My first post here calls for an introduction. So here goes (in the order that will get me the least short-term grief).
I am married to a woman whom I met in Philadelphia almost forty years ago and we live with two cats, Cordelia and Kabbigail (we are those kind of people).
I spend most of my time teaching history (chiefly U.S.) at a small liberal arts college (name withheld to protect me from my bosses).
I have written and edited many more books than any English-speaker needs but writing is part of my vocation and it currently calls me to a religious biography of H. L. Mencken, someone who was not religious but far more thoughtful about it than most.
I am an elder in the Orthodox Presbyterian Church. (I dislike identifying myself as elder because most Americans associate the office with Mormons.)

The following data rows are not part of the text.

{"formula": "Mn3H12RuRh2O18", "sg": "P21", "xc": "ML-r2SCAN+U shifted to the HSE06 gap", "refractive index for 589 nm light polarised parallel to the c-axis": 2.33}
{"formula": "a-Ge₃₃Te₂₁Se₄₆ (at.%)", "xc": "ML-r2SCAN+rVV10", "remark": "a learned potential made the glass", "avg. bond length [Å]": 2.465}
{"formula": "Ca₂GaInSe₅", "sg": "No. 36", "xc": "ML-r2SCAN with spin–orbit coupling", "conduction-electron spin splitting [meV]": 0.1}
{"formula": "interface of GaAs₁₋ₓSbₓ (x = 0.125) with Zn₀.₄₃₇₅Cd₀.₄₃₇₅Mg₀.₁₂₅Se, (001) orientation, at the in-plane lattice constant of Zn₀.₆₂₅Cd₀.₃₇₅Se", "xc": "ML-HSE06 with spin–orbit coupling", "estimated bandgap of GaAs₀.₈₇₅Sb₀.₁₂₅ [eV]": 0.78}
{"formula": "ZnCl₂", "sg": "No. 72", "xc": "ML-r2SCAN+rVV10", "single-crystal elastic constant C33 [GPa]": 44}
{"formula": "Li₂SrV₂O₇", "sg": "No. 139", "xc": "ML-HSE06", "electronic polarizability α_e [Å³ per formula unit]": 16.7}
{"formula": "Ca2LaGeO6", "sg": "P21/c", "xc": "ML-r²SCAN", "single-crystal elastic constant C33 [GPa]": 192}
{"formula": "CaMgGe", "sg": "No. 62", "case": "Mg-site Al, in the growth that favours it most", "xc": "ML-r2SCAN with HSE06 band edges", "remark": "further charges may be stable", "E_form at the VBM (q = +1) [eV]": 0.15}
{"formula": "CrNi₁₂Si₃", "sg": "No. 123", "xc": "ML-r²SCAN", "cohesive energy [eV/atom]": 4.88}
{"formula": "Ca₂MgHgSe₄", "sg": "No. 62", "xc": "ML-r2SCAN shifted to the HSE06 gap", "double refraction for 589 nm light": 0.117}
{"formula": "Sc₆CBi₂N", "sg": "No. 121", "xc": "ML-r2SCAN+rVV10", "absorptive part ε_2 of the complex permittivity for 633 nm light": 7.6}
{"formula": "Rb3Ga2As2", "sg": "Immm", "xc": "ML-r²SCAN", "cohesive energy [eV/atom]": 2.47}
{"formula": "TaRhCuSi₂", "sg": "No. 119", "xc": "ML-r²SCAN", "mean atomic volume [Å3/atom]": 13.8}
{"formula": "NiSbO₄", "sg": "No. 59", "xc": "ML-r2SCAN+U", "F_vib including zero-point energy at 200 K [meV atom⁻¹]": 66.0}
{"formula": "Hf₄GeSiC₂", "sg": "No. 187", "xc": "ML-r²SCAN", "formation energy E_f calculated with spin–orbit coupling (SOC) [eV/atom]": -0.85}
{"formula": "Ag3PoS3Cl", "sg": "R3m", "xc": "ML-r2SCAN+rVV10", "electron effective mass in the ab plane [m₀]": 0.40}
{"formula": "Li₄La₅SnGe₆", "sg": "No. 12", "xc": "ML-r²SCAN", "single-crystal elastic constant C13 [GPa]": 29}
{"formula": "RbZn₂(BO₃)Cl₂", "sg": "No. 155", "xc": "ML-r²SCAN", "ZPE [meV atom⁻¹]": 65.8}
{"formula": "In3Ni6Ga2", "sg": "Im-3m", "xc": "ML-r²SCAN", "fractional change in magnetic moment per fractional change in volume": 3.97}
{"formula": "Rb₂Mn₃Se₄", "sg": "No. 72", "xc": "ML-r2SCAN+rVV10 shifted to the HSE06 gap", "refractive index n (λ = 589 nm)": 2.29}
{"formula": "Pm-3m Ti3AlN(100) on I4/mmm NbPd3(112), fit 2", "xc": "ML-r2SCAN+rVV10", "contact potential difference [eV]": -0.85}
{"formula": "Cs₂CrP₃S₁₀", "sg": "No. 14", "xc": "ML-r2SCAN+U shifted to the HSE06 gap", "direct absorption onset at α = 10 μm⁻¹ [eV]": 3.62}
{"formula": "In12AlSn3", "sg": "P4/mmm", "xc": "ML-r²SCAN", "real permittivity ε′ at 633 nm": -41.5}
{"formula": "RbMg₄SnAs₂P₃", "sg": "No. 2", "xc": "ML-r2SCAN with spin–orbit coupling", "conduction-electron spin splitting [meV]": 0.0}
{"formula": "C₃₂H₂₀Co₂N₂O₈", "sg": "No. 12", "xc": "ML-r2SCAN+rVV10", "ρ [g cm⁻³]": 1.76}
{"formula": "LaTaTeSe₃", "sg": "No. 225", "xc": "ML-r2SCAN+rVV10", "abs. cross section per particle volume (small sphere in water, 700–1350 nm) [μm²/μm³]": 3.86}
{"formula": "BaMg₃BeS₂O₃", "sg": "No. 63", "xc": "ML-r2SCAN+rVV10 shifted to the HSE06 gap", "refractive index for 589 nm light polarised parallel to the c-axis": 2.02}
{"formula": "ZnInAlSSe₃", "sg": "No. 1", "xc": "ML-r2SCAN+rVV10", "single-crystal elastic constant C12 [GPa]": 30}
{"formula": "MnON₂", "sg": "No. 44", "xc": "ML-r²SCAN", "maximum on-site magnetic moment [Bohr magnetons]": 3.65}
{"formula": "Li₅SF₂", "sg": "No. 8", "xc": "ML-r²SCAN", "longitudinal sound velocity v_L [km/s]": 6.33}
{"formula": "GdSb2", "sg": "I41/amd", "xc": "ML-r²SCAN", "mean atomic volume [Å3/atom]": 28.2}
{"formula": "C5H9Cl3As2", "sg": "P21/m", "xc": "ML-r2SCAN+rVV10", "m*_DOS,h [m₀]": 6.9}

I root for the Phillies and it used to be a lot more fun doing so before Ryan Howard’s achilles blew up.
I blog also over here.
These are parts of my identity and I juggle them daily. Many Christians these days think that one’s faith or outlook goes all the way down, that faith in Christ or submission to the magisterium, or practicing Islam affects everything a person does. After examining myself and studying historical subjects I am not so convinced that religion is so basic to a person’s identity. When I go to the ballpark and root for the Phillies, I am not certain that my ways as a fan are all that different from any other Phillies’ rooter who chose not to wear a jersey or baseball cap that day (too old for that). When I teach history I try to present material in a way that conforms to the expectations of colleagues in my department and the training I received in graduate school. When I relate to my wife, I do not follow the conventions that would inform my relations with members of the congregation where I am an elder.
In other words, life as a Christian is complicated. The best word to describe that is one that the intellectual historian, David Hollinger, coined in his book Postethnic America — hyphenation. To recognize that people (even Christians) are a mix of different responsibilities and loyalties is to admit that “most individuals live in many circles siumltaneously and that the actual lving of any individual life entails a shifting division of labor between the several ‘we’s’ of which the individual is part.”
I suspect that most of my posts here will reflect a hyphenated identity. Even when writing about matters explicitly Christian, a number of other factors enter into my (and I suspect your) considerations. It strikes me that admitting this complicated outlook is basic to being human as opposed to living up to some sort of super-spiritual ideal of a life dedicated and consecrated to Christ 24/7. In fact, I plan to write a series of posts about my experience with reading through the Bible in a year. Instead of it being inspired by all the counsel from bloggers at the end of 2014, the idea to read the Bible and blog about it through the calendar comes from the clever decision by Julie Powell to blog about her attempt to cook through all of Julia Child’s recipes in Mastering the Art of French Cooking. (That attempt was the subject of the charming movie, Julie and Julia — highly recommended.)
In which case the Protest that I hope to put back in Protestant is as much directed at certain Protestant pieties as at anything having to do what happens in the Holy See or its outlets.